How businesses with mediocre customer service manage to stay afloat is beyond me. Out of necessity I have been patronizing a small neighborhood heath food store, the kind that Trader Joe’s could mop up with a  pack of $1.99 sprouted grain bagels in about five seconds.

The kids who jerk around at the registers at this little place have never said “hello” when I come in. They’re too busy goofing off. The one or two stockers act like they would prefer monastic life to helping a customer.

The produce section is so scant it rarely has anything beyond apples and oranges and maybe some carrots. Yet this store has been open for over 20 years.  I have never seen samples offered, and their prices are so exorbitant I frequently skip all but what I have to buy because no one elses carries it.

Last week – I swear this really happened – I was there just before they closed. Someone announced over the loud speaker, “We’re closed. We’re turning off the lights and going home.”

Once I couldn’t find something I wanted. I forget what. When I got to the check-out the kid asked, “Did you find everything all right?”

And then without waiting for a response, he started ringing up my stuff.

“Ah, no,” I said. “I was looking for soy bean sprouts and you don’t seem to carry them.”

The cash register kid kept scanning my food.

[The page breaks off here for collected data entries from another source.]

crystal, symmetry, theory, remark, result
KPtPS4, I4/mcm, ML-r2SCAN+rVV10, without LO-TO splitting, maximum zone-center phonon frequency (no LO-TO splitting) 613 cm-1
Pm-3m SmRh(100) on I41/a SrAu2O4(101), -, ML-r2SCAN+rVV10 with HSE06 band edges, this method failed a lab check; 4f levels left out, n-type barrier height 0.86 eV
ThRu2Ge, Cmcm, ML-r2SCAN meta-GGA, -, bulk elastic modulus 165 GPa
(1 1 1) BaSrGaNbO6 surface, F-43m, ML-r2SCAN meta-GGA, -, ionization potential 4.95 eV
Estimates, from a fitted model

For each compound: ML-estimated Young's modulus E [GPa]; ML-estimated Debye temperature [K]
Fe₀.₉Ni₀.₁ = 182, 421
SnBiSe3 = 46.0, 180
Hf₀.₉₂Nb₀.₀₈C₀.₉₆₇ = 449, 557
CeSn = 78, 210
ZrAs₄ (No. 2) = 132, 340
Ni₀.₇₂₈Cu₀.₃₁₂Si₁.₉₃ = 157, 487
Hf0.31Nb0.69B2 = 547, 782
AlFe₉Zr₂ = 179, 427
Sc₃PbSi = 150, 356
Re₂PbS₆ = 78, 217
Hf0.7Nb0.3B2 = 556, 731
Ti₀.₃₇₈₃Zr₀.₀₁₁₇Ta₀.₅₈V₀.₀₃C (No. 225) = 518, 660
TmMnSbSO₈ = 105, 378
Na₃Si₃Mo₂C = 97, 366
Ca₂HfV₂P₆ = 132, 368
BSbH₉N₃ = 16.6, 256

BaZrIrSi2 [I-4m2], neutral vacancy on the Zr sublattice (V_{Zr}), Zr-rich by ML-r²SCAN → E_f 3.23 eV
CdGaTeSe [Cc], Mg incorporated on the Ga sublattice (Mg_{Ga}) by ML-r2SCAN+rVV10 with HSE06 band edges (remark: further charges may be stable) → transition level ε(0/1-) measured from the VBM 0.08 eV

- In3CrO6: ML-estimated bandgap ~ 2.15 eV
CdBr1.98Cl0.02? ML-estimated bandgap is 4.76 eV.
Figure 3. Structure of Te0.3Ga1.86Sb0.14, whose ML-estimated forbidden gap is 0.9 eV.
"In3AsS3","ML-estimated forbidden gap","1.79 electronvolts"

Estimates from a network trained on simulations for materials that may not exist.

Within ML-r2SCAN, tetragonal La5Zn2Sn [#140] is found to have an imaginary part of the interband dielectric function at 1 eV of 42. Within ML-r2SCAN, BaIn12Bi3 [P4/mmm] is found to have an imaginary part of the interband dielectric function at 1 eV of 70. Within ML-r2SCAN, hexagonal TmYPt [#189] is found to have an imaginary part of the interband dielectric function at 1 eV of 24. monoclinic Au5Si [#8] was studied in ML-r2SCAN, where its imaginary part of the interband dielectric function at 1 eV equals 54. Within ML-r2SCAN, orthorhombic CNbAu2 [#51] is found to have an imaginary part of the interband dielectric function at 1 eV of 34. Within ML-r2SCAN, tetragonal V2GaSi3 [#99] is found to have an imaginary part of the interband dielectric function at 1 eV of 19. Within ML-r2SCAN, orthorhombic Ba4Sc3Zn3Ga3Pt2 [#38] is found to have an imaginary part of the interband dielectric function at 1 eV of 31. tetragonal OsCo2Zn [#123] was studied in ML-r2SCAN, where its imaginary part of the interband dielectric function at 1 eV equals 49. Within ML-r2SCAN, tetragonal Y3Al4Zn2Ge3 [#141] is found to have an imaginary part of the interband dielectric function at 1 eV of 41. tetragonal Ag2Ca2Ta3O10 [#139] was studied in ML-r2SCAN, where its imaginary part of the interband dielectric function at 1 eV equals 0.54. Within ML-r2SCAN, Sr3Zn4Si4 [Immm] is found to have an imaginary part of the interband dielectric function at 1 eV of 12. Rh4PtCu2Sn [P4/mmm] was studied in ML-r2SCAN, where its imaginary part of the interband dielectric function at 1 eV equals 53.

Learned estimates of DFT results

crystal; symmetry; functional; volume-normalized absorption cross section of a small nanosphere in water (400–700 nm) [μm²/μm³]
orthorhombic La2CoAl5; Cmcm; ML-r²SCAN; 12.7
hexagonal LaNbSi3; P63/mmc; ML-r²SCAN; 10.1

Formula & Symmetry & Functional & Hole mass [m_e] \\
\hline
SnMnNa2Se4 & No. 82 & ML-r2SCAN+rVV10 & 3.17 \\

Estimates from a network trained on simulations for known or invented materials.

crystalline MoPd/a-SiO2 gate stack / ML-DFT-r2SCAN (remark: a learned potential made the glass; this method failed a lab check) / Φm,eff: 4.5 eV
Au3Sr/a-ZrO2 gate stack / ML-DFT-r2SCAN (remark: a learned potential made the glass; this method failed a lab check) / Φm,eff: 3.7 eV
largely disordered Mo3Ca/a-ZrO2 gate stack, interfacial oxygen 7 nm⁻² / ML-DFT-r2SCAN (remark: a learned potential made the glass; this method failed a lab check) / Φm,eff: 3.5 eV
largely disordered Be3Mo/a-ZrO2 gate stack / ML-DFT-r2SCAN (remark: a learned potential made the glass; this method failed a lab check) / Φm,eff: 3.8 eV
Ir3Mo on amorphous ZrO2 / ML-DFT-r2SCAN (remark: a learned potential made the glass; this method failed a lab check) / Φm,eff: 4.6 eV
CdW/a-HfO2 gate stack / ML-DFT-r2SCAN (remark: a learned potential made the glass; this method failed a lab check) / Φm,eff: 3.8 eV
Si3Ti/a-Al2O3 gate stack / ML-DFT-r2SCAN (remark: a learned potential made the glass; this method failed a lab check) / Φm,eff: 4.1 eV
Ta3Ru/a-Al2O3 gate stack, interfacial oxygen 7 nm⁻² / ML-DFT-r2SCAN (remark: a learned potential made the glass; this method failed a lab check) / Φm,eff: 4.3 eV
crystalline Ta3WN4/a-HfO2 gate stack / ML-DFT-r2SCAN (remark: a learned potential made the glass; this method failed a lab check) / Φm,eff: 4.7 eV
Tc/a-Al2O3 gate stack / ML-DFT-r2SCAN (remark: a learned potential made the glass; this method failed a lab check) / Φm,eff: 4.2 eV
crystalline Mo3ScN4/a-HfO2 gate stack, interfacial oxygen 4.5 nm⁻² / ML-DFT-r2SCAN (remark: a learned potential made the glass; this method failed a lab check) / Φm,eff: 5.0 eV
Co3Pt on amorphous SiO2 / ML-DFT-r2SCAN (remark: a learned potential made the glass; this method failed a lab check) / Φm,eff: 4.5 eV
Ti3Ga/a-HfO2 gate stack / ML-DFT-r2SCAN (remark: a learned potential made the glass; this method failed a lab check) / Φm,eff: 3.6 eV
Fe3Al/a-ZrO2 gate stack / ML-DFT-r2SCAN (remark: a learned potential made the glass; this method failed a lab check) / Φm,eff: 4.0 eV
crystalline RuTi/a-ZrO2 gate stack / ML-DFT-r2SCAN (remark: a learned potential made the glass; this method failed a lab check) / Φm,eff: 3.8 eV
FeZr/a-HfO2 gate stack, interfacial oxygen 7 nm⁻² / ML-DFT-r2SCAN (remark: a learned potential made the glass; this method failed a lab check) / Φm,eff: 3.7 eV
largely disordered NiV/a-ZrO2 gate stack, interfacial oxygen 7 nm⁻² / ML-DFT-r2SCAN (remark: a learned potential made the glass; this method failed a lab check) / Φm,eff: 4.2 eV
Ta3Fe/a-Al2O3 gate stack / ML-DFT-r2SCAN (remark: a learned potential made the glass; this method failed a lab check) / Φm,eff: 3.9 eV
crystalline Pt3Hf/a-HfO2 gate stack / ML-DFT-r2SCAN (remark: a learned potential made the glass; this method failed a lab check) / Φm,eff: 4.5 eV
crystalline CuRh on amorphous HfO2 / ML-DFT-r2SCAN (remark: a learned potential made the glass; this method failed a lab check) / Φm,eff: 4.8 eV
crystalline WZrN2 on amorphous HfO2 with 7 O/nm² between them / ML-DFT-r2SCAN (remark: a learned potential made the glass; this method failed a lab check) / Φm,eff: 4.6 eV
crystalline WYN2/a-HfO2 gate stack, interfacial oxygen 4.5 nm⁻² / ML-DFT-r2SCAN (remark: a learned potential made the glass; this method failed a lab check) / Φm,eff: 3.8 eV
crystalline TlTiN2 on amorphous ZrO2 / ML-DFT-r2SCAN (remark: a learned potential made the glass; this method failed a lab check) / Φm,eff: 4.1 eV
MgNb on amorphous HfO2 / ML-DFT-r2SCAN (remark: a learned potential made the glass; this method failed a lab check) / Φm,eff: 3.3 eV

Estimates, from a fitted model

Columns: ML-estimated thermal conductivity [W/mK]; ML-estimated melting temperature [K]
YbSiTe3: 0.89, 1203
ZrW2S6 (P21/c): 12.1, 1593
Cd0.97Zn0.03S: 9.0, 1634
CuCr1.5Ge0.5S4 (Fd-3m): 1.57, 1352
Na3SiClO3F6 (P6_3/mmc): 1.14, 611
EuCd: 20.4, 1076
Co7B3: 22.9, 1518
Cu2Pr2O5: 2.91, 1815
Ba3As4O13: 2.29, 1298
Gd1.98Er0.02O3: 4.80, 2526
Zr2Ba3Se7: 0.69, 1704
MoK4Cl8: 0.89, 749
HgSbSe2Br (Pnma): 0.51, 729
HoScSb: 10.6, 2143
Ca2P6O17: 2.60, 1111
Zn2As: 8.8, 936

At the ML-DFT (r2SCAN) level, the calcium bismuth tantalum oxide Ca2BiTaO6 (R-3, rhombohedral) shows a hole mass of 0.8 m_e.

At the ML-r²SCAN+rVV10 level, Tl3TaSe4 (I-43m) (at 300 K) shows an isotopically pure lattice thermal conductivity of 0.4 W/(m K).

According to ML-r²SCAN with hybrid band edges, the amorphous BYO3/4H-SiC interface (remark: a learned potential made the glass; this method failed a lab check) has an electron barrier of 1.4 eV.

According to ML-DFT (r2SCAN), a neutral N vacancy in Ti2Sn2N (R-3m) (N-rich) has a formation energy of 3.7 eV.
The ML-estimated coefficient of thermal conductivity of SbBiSe2O is 0.495 W/(m K) at ambient temperature.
Properties predicted by machine learning:

Q: What does ML-DFT-r2SCAN give for hexagonal CuMgAs (space group P63mc, hexagonal)?
A: The bulk modulus is 86 GPa.

Q: What does ML-DFT-r2SCAN give for MgAu on ZnS(001)?
A: The interface energy is 0.06 J/m².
Learned estimates of DFT results for materials that may not exist:

1. Al3Sc(111)–Al-terminated AlB2(10−14) interface: ML-r2SCAN+rVV10 (remark: this method failed a lab check) work of separation (WoS) 2.25 J m⁻²
2. CuAu(101)–Ti2N(110) interface: ML-r2SCAN+rVV10 (remark: this method failed a lab check) work of separation (WoS) 3.18 J m⁻²
3. Sb(0001)–Al-terminated Ti2AlC(0001) interface: ML-r2SCAN+rVV10 (remark: this method failed a lab check) work of separation (WoS) 0.81 J m⁻²
4. Co(0001) on NaCl(001) (rock salt structure): ML-r2SCAN+rVV10 (remark: this method failed a lab check) work of separation (WoS) 0.43 J m⁻²
5. Ir(001)–CaO(001) interface: ML-r2SCAN+rVV10 (remark: this method failed a lab check) work of separation (WoS) 1.30 J m⁻²
6. Ru(0001)–Al2SiO5(101) interface: ML-r2SCAN+rVV10 (remark: this method failed a lab check) work of separation (WoS) 1.06 J m⁻²
7. Re(0001) on Nb-ended Nb2AlC(0001) (211 MAX structure): ML-r2SCAN+rVV10 (remark: this method failed a lab check) work of separation (WoS) 5.61 J m⁻²
8. Na(110)–MoC(10−10) interface: ML-r2SCAN+rVV10 (remark: this method failed a lab check) work of separation (WoS) 1.64 J m⁻²
9. W(110)–Ta-terminated tungsten carbide-structured TaN(10−12) interface: ML-r2SCAN+rVV10 (remark: this method failed a lab check) work of separation (WoS) 4.79 J m⁻²
10. Re(0001)–diamond-structured C(001) interface: ML-r2SCAN+rVV10 (remark: this method failed a lab check) work of separation (WoS) 4.19 J m⁻²
11. Ru(0001)–LaScO3(001) interface: ML-r2SCAN+rVV10 (remark: this method failed a lab check) work of separation (WoS) 1.72 J m⁻²
12. Cu(001)–Sr-terminated SrHfO3(101) interface: ML-r2SCAN+rVV10 (remark: this method failed a lab check) work of separation (WoS) 1.09 J m⁻²
13. Ni(001)–MoO2(010) interface: ML-r2SCAN+rVV10 (remark: this method failed a lab check) work of separation (WoS) 2.27 J m⁻²
14. CuAu(101)–ZnTiO3(10−14) interface: ML-r2SCAN+rVV10 (remark: this method failed a lab check) work of separation (WoS) 0.91 J m⁻²
15. Fe(110)–RuB2(110) interface: ML-r2SCAN+rVV10 (remark: this method failed a lab check) work of separation (WoS) 4.63 J m⁻²
16. Na(110)–corundum-structured Ga2O3(11−20) interface: ML-r2SCAN+rVV10 (remark: this method failed a lab check) work of separation (WoS) 1.33 J m⁻²
17. Ti(0001)–Sn-terminated Ti2SnC(0001) interface: ML-r2SCAN+rVV10 (remark: this method failed a lab check) work of separation (WoS) 3.61 J m⁻²
18. Pb(001) on MgCO3(10−14) (calcite structure): ML-r2SCAN+rVV10 (remark: this method failed a lab check) work of separation (WoS) 0.28 J m⁻²
19. Pb(001)–YTaO4(010) interface: ML-r2SCAN+rVV10 (remark: this method failed a lab check) work of separation (WoS) 0.33 J m⁻²
20. Co(0001)–C-terminated W2C(110) interface: ML-r2SCAN+rVV10 (remark: this method failed a lab check) work of separation (WoS) 3.59 J m⁻²
21. Re(0001)–YPO4(100) interface: ML-r2SCAN+rVV10 (remark: this method failed a lab check) work of separation (WoS) 0.92 J m⁻²
22. Na(110)–WSi-terminated W5Si3(110) interface: ML-r2SCAN+rVV10 (remark: this method failed a lab check) work of separation (WoS) 1.52 J m⁻²
23. Au(001)–SrHfO3(001) interface: ML-r2SCAN+rVV10 (remark: this method failed a lab check) work of separation (WoS) 1.00 J m⁻²
24. Zr(0001)–Sn-terminated Zr2SnC(0001) interface: ML-r2SCAN+rVV10 (remark: this method failed a lab check) work of separation (WoS) 3.37 J m⁻²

Neural-network predictions.

Q: What does ML-DFT (r2SCAN) give for FLiO<sub>26</sub>S<sub>2</sub>Si<sub>4</sub>Sr<sub>12</sub> (No. 166) (300 K)?
A: The volumetric heat capacity at constant volume is 2.16 MJ/(m³ K).

Q: What does ML-DFT (r2SCAN) give for AlLiMgP<sub>2</sub> (No. 33) (300 K)?
A: The volumetric heat capacity at constant volume is 1.84 MJ/(m³ K).

Task: estimate the ML-DFT (r2SCAN) result for Ag<sub>6</sub>O<sub>8</sub>SiTe (No. 141) (300 K).
Answer: volumetric heat capacity at constant volume 2.36 MJ/(m³ K)

Q: What does ML-DFT (r2SCAN) give for CrCu<sub>2</sub>F<sub>10</sub>Fe (No. 156) (300 K)?
A: The volumetric heat capacity at constant volume is 2.88 MJ/(m³ K).

Task: estimate the ML-DFT (r2SCAN) result for Cs<sub>2</sub>O<sub>2</sub>Se<sub>2</sub>U (No. 12) (300 K).
Answer: volumetric heat capacity at constant volume 1.25 MJ/(m³ K)

Q: What does ML-DFT (r2SCAN) give for Sr4MgZnB4O12 (C2/m) (at 300 K)?
A: The volumetric heat capacity at constant volume is 2.46 MJ/(m³ K).

Task: estimate the ML-r2SCAN+rVV10 result for Be<sub>2</sub>MgTe<sub>5</sub>Zn<sub>2</sub> (No. 7) (300 K).
Answer: volumetric heat capacity at constant volume 1.41 MJ/(m³ K)

Task: estimate the ML-r2SCAN+rVV10 result for Al3Si2GeTeSe2 (R-3m) (at 300 K).
Answer: volumetric heat capacity at constant volume 1.47 MJ/(m³ K)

“Aren’t you supposed to take my request and see if you can get it for me?”

“That’s not my job,” he said.

“Really? I always thought that was good customer service.”

He shrugged.

Have it your way, I thought. And then I asked the big Q.  “What’s your name?”

For a moment he evinced the fear of God. “Tyler.”

“Okay,” I said. “Tyler. I’ll remember that.”

For pity’s sake man. Get a life, get a personality, get a brain!

Now I am laughing. Hard. And doing a happy dance. There’s a new natural food store coming to town. A much bigger one. I know it well because it is based in a state where I used to live. And their customer service and selection and prices are waaaaay good.

The little do-nothing guy is in anguish, I hear. And the other two wanna-be natural food stores that could care less are also probably chewing their finger nails. The store that’s coming was started by one woman a long time ago. And her one store became a chain.

What this says to me, is that it doesn’t matter what you’re going to get out of being nice, doing a good job or basically being mindful of someone’s needs. The reason to do it is because it’s the right thing to do. Everything else will come.  Just keep on doing good.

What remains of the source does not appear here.